CS21 Lab8: Spell Checker

Due 11:59pm Tuesday, March 30

A skeleton version of the program spellchecker.py will appear in your cs21/labs/08 when you run update21. In addition, this will copy two documents called letter and correct that can be used for testing, as well as the start of a list of words to ignore in the file called ignore.

You may work with a partner on this assignment. The best way to work as a team is to sit together to design and to code your solution. Take turns typing and watching. If you work with a partner, put your name and the name of your partner in the list of authors at the top of your program. Only one partner should run handin21 to submit the files for the group. Both partners will receive the same grade.

Overview

For this assignment you will implement an automated spell checking program that uses both searching and sorting. You should continue to practice using top-down design, and focus on breaking up the problem into appropriate functions. Also be sure to test your program incrementally.

You will use a dictionary of words that is available in a file on our system to determine whether each word in the document is a valid word. However, some valid words like Swarthmore will not appear in this dictionary. Therefore you will need another file of words, created by you, that should also be considered correct.

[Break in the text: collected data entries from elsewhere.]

DFT results

Co2PdSiO4 (Fmm2), +3% biaxial strain in the (001) plane | mBEEF | net magnetization: 0.75 μ_B/atom
HfNbSe2Te2 (C2/m, #12) | rev-vdW-DF2 | density of states within about 0.2 eV of the Fermi energy: 0.496 states/eV per atom
Nb4W2RuCu (R-3m, #166) | DFT-HSE06 | calculated band gap: 0.00 eV
Y2PdAg (Fm-3m, #225), in the Sc2PdAg lattice | PET-OMat-S (machine-learned potential) | modulus of rigidity (Hill average): 34.04 GPa | VRH Young's modulus: 95.28 GPa | C11: 178.4 GPa | C12: 147.4 GPa | C44: 57.25 GPa | Poisson's ratio νH in the Hill approximation: 0.399
TaNbWMo (F-43m, #216) | DFT-PBEsol | ΔHf: -0.12 eV per atom
Ag5HF4 (R-3m, #166) | DFT-PBEsol | cell volume per atom: 12.9 Å³ per atom
TiPtSi (P-62m, #189) | DFT-PBEsol | cell volume per atom: 14.6 Å³ per atom
UPd2Sn2 (I4/mmm, #139) | DFT-PBEsol | density ρ: 10.87 g/cm^3 | avg. NN distance rNN: 2.755 Å | length of lattice vector a: 4.326 Å | unit-cell parameter c: 11.24 Å | average nearest-neighbor distance at the 5-coordinate Sn site: 2.627 Å
CsGaSe2 (C2/c, #15) | rSCAN | calculated band gap: 2.91 eV
HgZr2Mo (P4/mmm), on the lattice of MgZr2Mo | DFT-r2SCAN | density of states within about 0.2 eV of the Fermi energy: 0.779 states/eV per atom | mean carrier speed at the Fermi energy: 3.799 10⁵ m/s
BaCaBiBr (R-3m, #166), -4.5% uniaxial deformation along [1-100] | TASK | hole conductivity effective mass (directional harmonic mean): 1.350 m_0
Au4Cu3Li (I4/mmm, #139) | DFT-HSE06 | cell volume per atom: 14.8 Å³ per atom
ZrNiBi (Cmcm, #63) | rev-vdW-DF2 | density of states within about 0.2 eV of the Fermi energy: 0.637 states/eV per atom
VTe (Cmcm, #63), +1% (001) biaxial strain | PBEsol+DMFT | largest screened d-shell local moment in the paramagnetic phase: 2.581 μB | largest instantaneous d-shell magnetic moment: 2.887 μB
Zr2Sn2S5Se3 (P3m1, #156), at a pressure of 2 GPa | optB88-vdW | calculated smallest direct gap: 1.219 eV
URhGa5 (P4/mmm, #123), +1.6% uniaxial deformation along [100] | r²SCAN+SOC | calculated band gap: 0.00 eV
Sc2PAs (P6_3/mmc, #194) | DFT-HSE06 | K0: 98 GPa
cubic CaSiO3 perovskite (Pm-3m), -2.25% biaxial strain in the (001) plane | rMGGAC (remark: doubtful: the run may have ended in a false, metastable or unconverged electronic or spin state) | electron effective mass: 0.40 m_0
K2SnAs2 (Ibam) | DFT-PBEsol | cell volume per atom: 33.3 Å³ per atom
Ga3AlPAs3 (P3m1, #156), +1% (10-10) biaxial strain | DFT-PBEsol | electron effective mass: 0.07 m_0
Sc3InN4 (C2/c, #15), -1.5% (001) biaxial strain | DFT-r2SCAN | distance from nitrogen to the furthest atom in its first coordination sphere: 2.310 Å | lattice strain perpendicular to the (001) planes: 0.690 %
PtAs (P6_3/mmc, #194) | RPA@r²SCAN | ΔHf: -0.22 eV per atom
Ba2Ni3O8 (C2/m, #12) | DFT-HSE06 | calculated smallest direct gap: 2.457 eV
Fe6PtPd (Cm, #8) | DFT-PBEsol | cell volume per atom: 12.4 Å³ per atom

The goal of your program is to report all misspelled words found in the document. For example, suppose you had the following document called letter:

Dear Sam,

How are you?  I'm fine, but I mis seeing you more oftn.  Hope allis
well with your family, especialy your brother. I'll be stoping by next
Satuday when I get home from Swarthmore.  Love, Alice
Running the spell checker on this document should result in the following interaction with the user:
Enter filename of document to spell check: letter
Enter filename of list of words to ignore: ignore

The following errors were found by the spell checker:
mis
oftn
allis
especialy
stoping
Satuday
In the above example, the ignore file only contained the words Swarthmore and Chopp. The names Alice and Sam are actually in the dictionary.

1. Looking up words in the standard dictionary

Focus initially on checking whether the words in the document are found in the standard dictionary.

Implement and test this functionality before moving on to the next step.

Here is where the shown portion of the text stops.